* **TASK DIRECTIONS**: With nothing added and nothing dropped, write out all of the entries below.

* **DATA PROVIDED**:
Relaxed structures: CuO

The amount of N in CuO was varied, by putting it in place of one O atom in cells of 32, 16 and 8 atoms. In each cell the atoms and the lattice relaxed.

N substituting for O in CuO (P42/mmc), 6.25% N, relaxed in r2SCAN (VASP):
{"group": "I-42m", "cell": {"a": 8.19, "c": 10.257}, "sites": [["Cu", "8i", 0.1237, 0.1237, 0.8784], ["Cu", "8i", 0.1252, 0.1252, 0.3746], ["Cu", "16j", 0.1248, 0.3748, 0.6254], ["N", "2a", 0, 0, 0], ["O", "2b", 0, 0, 0.5], ["O", "4c", 0, 0.5, 0], ["O", "4d", 0, 0.5, 0.25], ["O", "4e", 0, 0, 0.2477], ["O", "8i", 0.249, 0.249, 0.7506], ["O", "8i", 0.2498, 0.2498, 0.5003]]}

N substituting for O in CuO (P42/mmc), 12.5% N, relaxed in r2SCAN (VASP):
{"group": "I-4m2", "cell": {"a": 5.787, "c": 10.235}, "sites": [["Cu", "8i", 0, 0.2483, 0.1225], ["Cu", "8i", 0, 0.2494, 0.6254], ["N", "2a", 0, 0, 0], ["O", "2b", 0, 0, 0.5], ["O", "2c", 0, 0.5, 0.25], ["O", "2d", 0, 0.5, 0.75], ["O", "4e", 0, 0, 0.2483], ["O", "4f", 0, 0.5, 0.0001]]}

N substituting for O in CuO (P42/mmc), 25% N, relaxed in r2SCAN (VASP):
{"group": "I-42m", "cell": {"a": 4.088, "c": 10.192}, "sites": [["Cu", "8i", 0.2465, 0.2465, 0.8771], ["N", "2a", 0, 0, 0], ["O", "2b", 0, 0, 0.5], ["O", "4e", 0, 0, 0.25]]}

N substituting for O in CuO (P42/mmc), 25% N, relaxed in SCAN (VASP):
{"group": "I-42m", "cell": {"a": 4.08, "c": 10.161}, "sites": [["Cu", "8i", 0.2464, 0.2464, 0.8771], ["N", "2a", 0, 0, 0], ["O", "2b", 0, 0, 0.5], ["O", "4e", 0, 0, 0.25]]}

Relaxed crystal structures

Sc2BiP (P63/mmc), relaxed in r2SCAN+rVV10:
{"group": "P6_3/mmc", "cell": {"a": 3.91, "c": 13.538}, "sites": [["Sc", "4f", "1/3", "2/3", 0.6051], ["Bi", "2c", "1/3", "2/3", 0.25], ["P", "2a", 0, 0, 0]]}

LaSc3S6 (P21/m), relaxed in r2SCAN+rVV10:
{"group": "P2_1/m", "cell": {"a": 10.674, "b": 3.824, "c": 10.893, "beta": 109.47}, "sites": [["La", "2e", 0.056, 0.25, 0.2012], ["Sc", "2e", 0.161, 0.25, 0.5912], ["Sc", "2e", 0.4519, 0.25, 0.3365], ["Sc", "2e", 0.6766, 0.25, 0.9988], ["S", "2e", 0.1289, 0.25, 0.9651], ["S", "2e", 0.3884, 0.25, 0.5528], ["S", "2e", 0.4781, 0.25, 0.1122], ["S", "2e", 0.7188, 0.25, 0.7653], ["S", "2e", 0.7953, 0.25, 0.2518], ["S", "2e", 0.9182, 0.25, 0.5847]]}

* **PROBLEM SOLUTION**:
Relaxed structures: CuO

The amount of N in CuO was varied, by putting it in place of one O atom in cells of 32, 16 and 8 atoms. In each cell the atoms and the lattice relaxed.

N substituting for O in CuO (P42/mmc), 6.25% N, relaxed in r2SCAN (VASP):
{"group": "I-42m", "cell": {"a": 8.19, "c": 10.257}, "sites": [["Cu", "8i", 0.1237, 0.1237, 0.8784], ["Cu", "8i", 0.1252, 0.1252, 0.3746], ["Cu", "16j", 0.1248, 0.3748, 0.6254], ["N", "2a", 0, 0, 0], ["O", "2b", 0, 0, 0.5], ["O", "4c", 0, 0.5, 0], ["O", "4d", 0, 0.5, 0.25], ["O", "4e", 0, 0, 0.2477], ["O", "8i", 0.249, 0.249, 0.7506], ["O", "8i", 0.2498, 0.2498, 0.5003]]}

N substituting for O in CuO (P42/mmc), 12.5% N, relaxed in r2SCAN (VASP):
{"group": "I-4m2", "cell": {"a": 5.787, "c": 10.235}, "sites": [["Cu", "8i", 0, 0.2483, 0.1225], ["Cu", "8i", 0, 0.2494, 0.6254], ["N", "2a", 0, 0, 0], ["O", "2b", 0, 0, 0.5], ["O", "2c", 0, 0.5, 0.25], ["O", "2d", 0, 0.5, 0.75], ["O", "4e", 0, 0, 0.2483], ["O", "4f", 0, 0.5, 0.0001]]}

N substituting for O in CuO (P42/mmc), 25% N, relaxed in r2SCAN (VASP):
{"group": "I-42m", "cell": {"a": 4.088, "c": 10.192}, "sites": [["Cu", "8i", 0.2465, 0.2465, 0.8771], ["N", "2a", 0, 0, 0], ["O", "2b", 0, 0, 0.5], ["O", "4e", 0, 0, 0.25]]}

N substituting for O in CuO (P42/mmc), 25% N, relaxed in SCAN (VASP):
{"group": "I-42m", "cell": {"a": 4.08, "c": 10.161}, "sites": [["Cu", "8i", 0.2464, 0.2464, 0.8771], ["N", "2a", 0, 0, 0], ["O", "2b", 0, 0, 0.5], ["O", "4e", 0, 0, 0.25]]}

Relaxed crystal structures

Sc2BiP (P63/mmc), relaxed in r2SCAN+rVV10:
{"group": "P6_3/mmc", "cell": {"a": 3.91, "c": 13.538}, "sites": [["Sc", "4f", "1/3", "2/3", 0.6051], ["Bi", "2c", "1/3", "2/3", 0.25], ["P", "2a", 0, 0, 0]]}

LaSc3S6 (P21/m), relaxed in r2SCAN+rVV10:
{"group": "P2_1/m", "cell": {"a": 10.674, "b": 3.824, "c": 10.893, "beta": 109.47}, "sites": [["La", "2e", 0.056, 0.25, 0.2012], ["Sc", "2e", 0.161, 0.25, 0.5912], ["Sc", "2e", 0.4519, 0.25, 0.3365], ["Sc", "2e", 0.6766, 0.25, 0.9988], ["S", "2e", 0.1289, 0.25, 0.9651], ["S", "2e", 0.3884, 0.25, 0.5528], ["S", "2e", 0.4781, 0.25, 0.1122], ["S", "2e", 0.7188, 0.25, 0.7653], ["S", "2e", 0.7953, 0.25, 0.2518], ["S", "2e", 0.9182, 0.25, 0.5847]]}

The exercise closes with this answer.